Spoiler alert, I was completely terrible at it - I wasn’t motivated by the compensation structure, I hated making outbound calls or cold messaging people on LinkedIn, I would always crack when it came to negotiating salary, and ended up in tears a few times when deals fell through.

Still, I learned a lot about hiring and talent through the process, so my ears always perk up when I hear passing conversations at conferences -

“It’s so hard to find good people.”
“We can’t hire for this role.”
“There’s a talent shortage.”

And sometimes, that’s completely true.

But I’ve been thinking about this a lot lately, and I’m starting to wonder if what’s really being said isn’t, “We need experience,” but rather, “We don’t have this role fully defined yet.”

Because those are not the same thing.

When to Turn to Experience

If the role is brand new to your organization, if the deliverables live mostly in someone’s head, if success hasn’t been clearly articulated, if the workflows are still fuzzy and undocumented, then yes. Hiring someone who has done the job before makes a lot of sense.

You’re not just hiring execution at that point. You’re hiring structure. You’re hiring the lived experience of someone who has worked off of a playbook (or multiple playbooks), knows how to adapt these experiences and when to turn to best industry practices.

This is rational, strategic, and very often the right call.
But it’s also expensive, and it narrows your talent pool significantly.

How could you cast a wider net? I think the answer lies in better defining not just the role, but the deliverables. The more clearly you define the expected outcomes, the less dependent you become on someone else having done it before.

The Moment You Define Deliverables, Everything Shifts

When you’ve taken the time to document:

  • What the role is actually responsible for

  • What “good” looks like

  • What metrics matter

  • What the handoffs are

  • What the cadence of the work is

You’re no longer hiring someone to invent the job for you, you’re hiring someone to execute the playbook you’ve built for your organization.

Now, you can look further afield because now you can hire for skills instead of résumé symmetry.

Everyone has their ‘thing’

You can train someone on:

  • Your PSA system (I would know), your internal approval flows, your reporting cadence, your company’s brand and beliefs, unique service offering and value proposition

I think it’s much harder to train:

  • Being a natural at sales (which for me personally is something impossible to learn and I am in awe of people who can do this naturally)

  • High attention to detail and an eye for the minutiae (I’m better at this, but had to Google how to spell minutiae)
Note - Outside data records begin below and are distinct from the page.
With HSE06@PBE, we obtain for Lu2GeSiO7 (No. 6) a computed energy gap of 5.84 eV.
Calculations on ordered Ge0.25Si0.75O2 (No. 5) (uniaxially strained by +2.4% along [010]) with AM05 yield an average volume per atom of 13.8 Å3/atom.
Calculations on hexagonal-diamond Ge (uniaxially strained by -1% along [11-20]) with revPBE yield a computed energy gap of 0.00 eV.
With LAK, we obtain for In3AlN4 (Pm) (+3% biaxial strain in the (001) plane, other dimensions held) a computed minimum direct band gap of 0.838 eV.
Calculations on Mg2ZnSe2S (No. 36) with r2SCAN yield an average volume per atom of 23.8 Å3/atom.
With PBE, we obtain for CsH (No. 221) an average volume per atom of 28.2 Å3/atom. As measured, CsH (Fm-3m) has a volume of 32.40 Å³/atom (diffraction).
With PBE, we obtain for Cs2RbF3 (No. 139) (+1.2% isotropic strain within the (110) plane) a lowest ω_opt(Γ) (< 0 if imaginary) of 36.78 cm⁻¹ and an average high-frequency dielectric constant of 2.205.
With revPBE, we obtain for K2BiPb3 (No. 166) an average volume per atom of 38.6 Å3/atom.
With PBEsol, we obtain for ordered Mg0.5Zn0.5S0.5Se0.5 (No. 156) (-1.5% isotropic strain within the (0001) plane) an electron band mass of 0.17 m0.
With r2SCAN, we obtain for NaTlV2O6 (C2/c) a maximum local spin moment of 0.000 μB.
With LDA, we obtain for ordered In0.25Ga0.5Al0.25As (No. 6) (in the InGa2AlP4 lattice) a computed minimum direct band gap of 0.731 eV.
With PET-OMat-S (machine-learned potential), we obtain for ZnNi3O4 (No. 166) (+2% isotropic strain within the (0001) plane) a strain energy of 7.567 meV atom⁻¹ and a half-trace of the in-plane stress tensor (compression negative) of 6.325 GPa.
With rev-vdW-DF2, we obtain for PbSiCSn (No. 25) a computed energy gap of 0.00 eV.
With GFN1-xTB (tight binding), we obtain for GaAl2As3 (No. 119) (uniaxially strained by +2% along [001]) a strain energy of 1.434 meV atom⁻¹ and a uniaxial stress (+ tensile, − compressive) of 1.042 GPa.
With PBEsol, we obtain for HfZr2WC4 (No. 8) an average volume per atom of 11.8 Å3/atom.
Calculations on CuSe2O5 (No. 15) (+1.5% isotropic strain within the (010) plane) with r2SCAN+D3(BJ) (remark: not the ground state; doubtful) yield a maximum local spin moment of 0.648 μB and a strain energy of 0.458 meV atom⁻¹. In the lab, CuSe2O5 (C2/c) shows an ordered moment of 0.52 μB (for Cu, at 6 K, by neutron diffraction, on a single crystal).
With r2SCAN+rVV10, we obtain for ordered In0.5Ga0.5Se (No. 186) a lowest ω_opt(Γ) (< 0 if imaginary) of 17.64 cm⁻¹.
Calculations on ScNi6AsP3 (No. 187) with WC yield an average volume per atom of 12.2 Å3/atom.
Calculations on MoNi2Sn (No. 225) (+0.5% isotropic strain within the (001) plane) with PBEsol yield an average volume per atom of 13.8 Å3/atom.
Calculations on an atomically thin sheet of Bi2S3 with PBEsol yield an ionization potential (IP) of 6.39 eV.
With MS2, we obtain for hexagonal MoTe2 (uniaxially strained by -1% along [11-20]) a computed energy gap of 0.84 eV. Experimentally, unstrained MoTe2 (2H, P63/mmc) has a band gap of 1.0 eV (indirect, bulk).
Calculations on MnCo2TiO6 (No. 146) with PBEsol yield a net magnetic moment μ of 0.30 Bohr magnetons per atom.
With PBEsol, we obtain for PtCoO2 (No. 166) (at p = 4.5 GPa) a volume change of -1.640 %.
With r2SCAN, we obtain for TaTiSi2 (No. 47) (in the ZrTiSi2 lattice) a computed energy gap of 0.00 eV.
Calculations on wurtzite AlN (No. 186) with r2SCAN yield an average volume per atom of 10.4 Å3/atom. As measured, it has a volume of 10.43 Å³/atom (diffraction).
With PBE, we obtain for L12 AuCu3 (+0.8% isotropic strain within the (001) plane) an average DOS within approximately ±0.2 eV of the Fermi level of 0.296 states/eV per atom, a strain energy of 0.536 meV atom⁻¹ and a half-trace of the in-plane stress tensor (compression negative) of 0.836 GPa.
With PBE+D3, we obtain for Mg3BiPAs2 (P-6m2) (remark: doubtful: it includes the strain energy of another functional's geometry) a formation energy of -0.15 eV/atom.
With HSE06@PBE, we obtain for defect chalcopyrite CdGa2Te4 a computed energy gap of 1.66 eV.
Calculations on Cd3PAs (No. 67) with r2SCAN yield an average DOS within approximately ±0.2 eV of the Fermi level of 0.101 states/eV per atom.
With PBEsol, we obtain for In3PAs2 (Imm2) an a-axis lattice constant of 4.256 angstrom, a b lattice parameter of 12.77 angstrom, a c-axis length of 6.012 angstrom, a ρ_calc of 5.339 g cm⁻³ and a ⟨dNN⟩ of 2.578 angstrom.
With PBEsol, we obtain for ZrSiC2 (No. 156) an a-axis lattice constant of 3.316 angstrom, a c-axis length of 11.05 angstrom, a ρ_calc of 4.520 g cm⁻³ and a ⟨dNN⟩ of 1.980 angstrom.
With PBE+U, we obtain for TlInCr4O9 (No. 12) an average volume per atom of 12.0 Å3/atom.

  • Genuine care and compassion for customers

  • Leadership skills and the ability to inspire

  • Blue sky idealists and the ability to think outside the box

None of these things are industry specific - we see them every day in different roles and titles. There are plenty of candidates applying who have these skills and have developed them well of the course of their career - just, maybe, outside your industry,

What’s working for you?

Depending on the maturity of your organization, the push to document and define roles, or your growth trajectory, hiring is going to be a mix of art and science at every step of the journey. So I’m wondering - if you’re in charge of hiring, what’s been working for you? How did you find your best candidates? Were there any hires who surprised you - good or bad? Let me know!